I think that when a "live" error object is stored or written, it
should be possible to read it back and get a value that says
an error object was stored or written.  But what you read back
should be a "stale" error object, so you can tell the difference
between a "live" error and a "stored and recovered" error.  This
sorta implies that there are two cases of most error objects,
"Live" and "stale", the same way there are two cases of letters
in the Roman alphabet.  When you write a "stale" error and read
it back, it should be the same "stale" error.

So, for example:

(define plag (/ #e1 #e0)) ;; the result of the error expression itself.

(set! bar plag)  ;; the result of referring to it.
(define gref (cons plag 'foo))  ;; ditto.
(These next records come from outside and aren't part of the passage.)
Approximate values from a learned model for materials that may not exist.

Pu$_2$Cd$_2$PbBr$_{10}$ (No. 2) by ML-r2SCAN+rVV10 => m$_h$ 22.1 m₀
SrNdVO5 (P3121) by ML-r2SCAN => m$_h$ 2.71 m₀
AcZnPO (No. 129) by ML-r2SCAN => m$_h$ 0.55 m₀
GaSbS$_3$ (No. 14) by ML-r2SCAN+rVV10 => m$_h$ 1.19 m₀
La$_3$AlS$_6$ (No. 11) by ML-r2SCAN+rVV10 => m$_h$ 1.01 m₀
Ca$_2$BeH$_2$F$_4$ (No. 121) by ML-r2SCAN => m$_h$ 2.21 m₀
PbCu2Se2 (Fddd) by ML-r2SCAN => m$_h$ 0.53 m₀
BaLi$_2$SiTe$_3$S (No. 1) by ML-r2SCAN+rVV10 => m$_h$ 0.65 m₀
ZnBe$_2$Se$_3$ (No. 9) by ML-r2SCAN => m$_h$ 0.62 m₀
Sc$_3$InGe$_2$Br$_4$ (No. 2) by ML-r2SCAN+rVV10 => m$_h$ 0.47 m₀
Cs$_2$Rb$_4$La$_3$Y$_3$Se$_{12}$ (No. 10) by ML-r2SCAN+rVV10 => m$_h$ 1.11 m₀
K2Rh2GeSe6 (C2/m) by ML-r2SCAN => m$_h$ 1.54 m₀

Approximate values from a learned model for materials that may not exist

ML-HSE06 hybrid DFT predicts that CdC2O5 [Pna21] has a static dielectric constant of 6.09. ML-r2SCAN meta-GGA predicts that a-SiO2 with a ZrTa overlayer (remark: a learned potential made the glass; this method failed a lab check) has an effective work function of 3.69 eV. ML-HSE06 hybrid DFT gives Sc2Si2O7 [C2/c] (remark: without LO-TO splitting) a highest zone-center phonon of 1114 cm-1. ML-r²SCAN+rVV10 predicts that bcc Li(110) deposited on perovskite LaRhO3(001) (remark: this method failed a lab check) has a work of separation of 3.21 J/m².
| Crystal | Symmetry | Functional | Result |
|---|---|---|---|
| Bi8Rh8O27 | C2221 | ML-r²SCAN+U | plasma frequency 1.0 eV |
| ScGaB2 | Pbcn | ML-r²SCAN | plasma frequency 3.5 eV |
| Mn4AgAlC2 | P-6m2 | ML-r²SCAN | plasma frequency 2.4 eV |
| Y3MgZr2In2Ag | P1 | ML-r²SCAN | plasma frequency 1.7 eV |
| Ti2Fe5W | I4/mmm | ML-r²SCAN | plasma frequency 3.9 eV |
| Ag2Co5Al5 | C2/m | ML-r²SCAN | plasma frequency 3.3 eV |
| Mo2NP3 | Cm | ML-r²SCAN | plasma frequency 2.4 eV |
| TaWAs2 | P-6m2 | ML-r²SCAN | plasma frequency 4.2 eV |
| Y2Pd4InZn3 | P-4m2 | ML-r²SCAN+rVV10 | plasma frequency 4.9 eV |
| Nb12RhAu3 | Pmmm | ML-r²SCAN | plasma frequency 2.5 eV |
| MoPd5Ga4 | P4/mmm | ML-r²SCAN | plasma frequency 5.6 eV |
| NiZnIr4 | I41/amd | ML-r²SCAN | plasma frequency 4.2 eV |
| Mg2IrAuN | P4/mmm | ML-r²SCAN+rVV10 | plasma frequency 6.0 eV |
| SrAuAl4 | Cmcm | ML-r²SCAN | plasma frequency 4.6 eV |
| Sr2Zn5Si3 | P4mm | ML-r²SCAN | plasma frequency 4.0 eV |
| Zr6Zn2SiNi2Ge3Pt4 | P1 | ML-r²SCAN | plasma frequency 1.7 eV |
| Pt4AgZn8 | Pmm2 | ML-r²SCAN | plasma frequency 5.7 eV |
| ordered In0.5Ga0.375Al0.125 | R3 | ML-r²SCAN | plasma frequency 7.6 eV |
| Sr2MgNi3Zn4 | P-4m2 | ML-r²SCAN | plasma frequency 4.4 eV |
| Zn23N16 | P1 | ML-r²SCAN | plasma frequency 1.0 eV |
| La5V2N6 | C2/m | ML-r²SCAN | plasma frequency 2.0 eV |
| Y2C3Sb | C2/m | ML-r²SCAN, from the Fermi surface | mean plasma energy ħω_p 3.3 eV |
| YAlB3 | Cmcm | ML-r²SCAN | plasma frequency 4.3 eV |
| Ca3Sb7Al2 | R-3m | ML-r²SCAN | plasma frequency 3.8 eV |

(error-object? plag) ==> #t
(error-object? bar) ==> #t
(error-object? (car gref)) ==> #t
(live-error? plag) ==> #t
(live-error? bar) ==> #f
(live-error? (car gref)) ==> #f

This would preserve read/write invariance for (stale) errors,
and provides a framework that allows the preservation of error
information through write/read cycles even for live errors
(although they will become stale during the write/read cycle)
while enabling people to tell the difference between an error
originating in the reader and an error read by the reader.

The behavior I'd most like for error objects in a language
would be that any routine recieving an error object as an
argument, unless it has an error-handler specified, immediately
returns that error object without actually running any of its
own code.

NaNs work mostly this way, except that the abort happens only at
the level of fundamental operations like + and - rather than
through the entire language.  If we think that this aspect of
NaNs is a good idea, we should consider the possibility of including
it in ordinary function call semantics for user-defined functions as
well.  If we don't think that it's a good idea, we should mask
it in the math operations.  And finally, if we think it's a good
idea for the few fundamental math operations where IEEE defines
it and not otherwise, we need to decide why.

And, for what it's worth, this is a simple, clean, general error-
handling and error-signalling mechanism that's straightforward to
implement and simple to specify and prove things about, and I think
it's possibly a better model than most I've seen advanced.

There are several viable implementation strategies, including
compilation to routines that use throw/catch, or stepwise handling
where each procedure call would now have to iterate through the
arguments to find any error objects, and, on finding one, check
for a handler.  And it would require some way of managing the
association of error handlers with particular routines.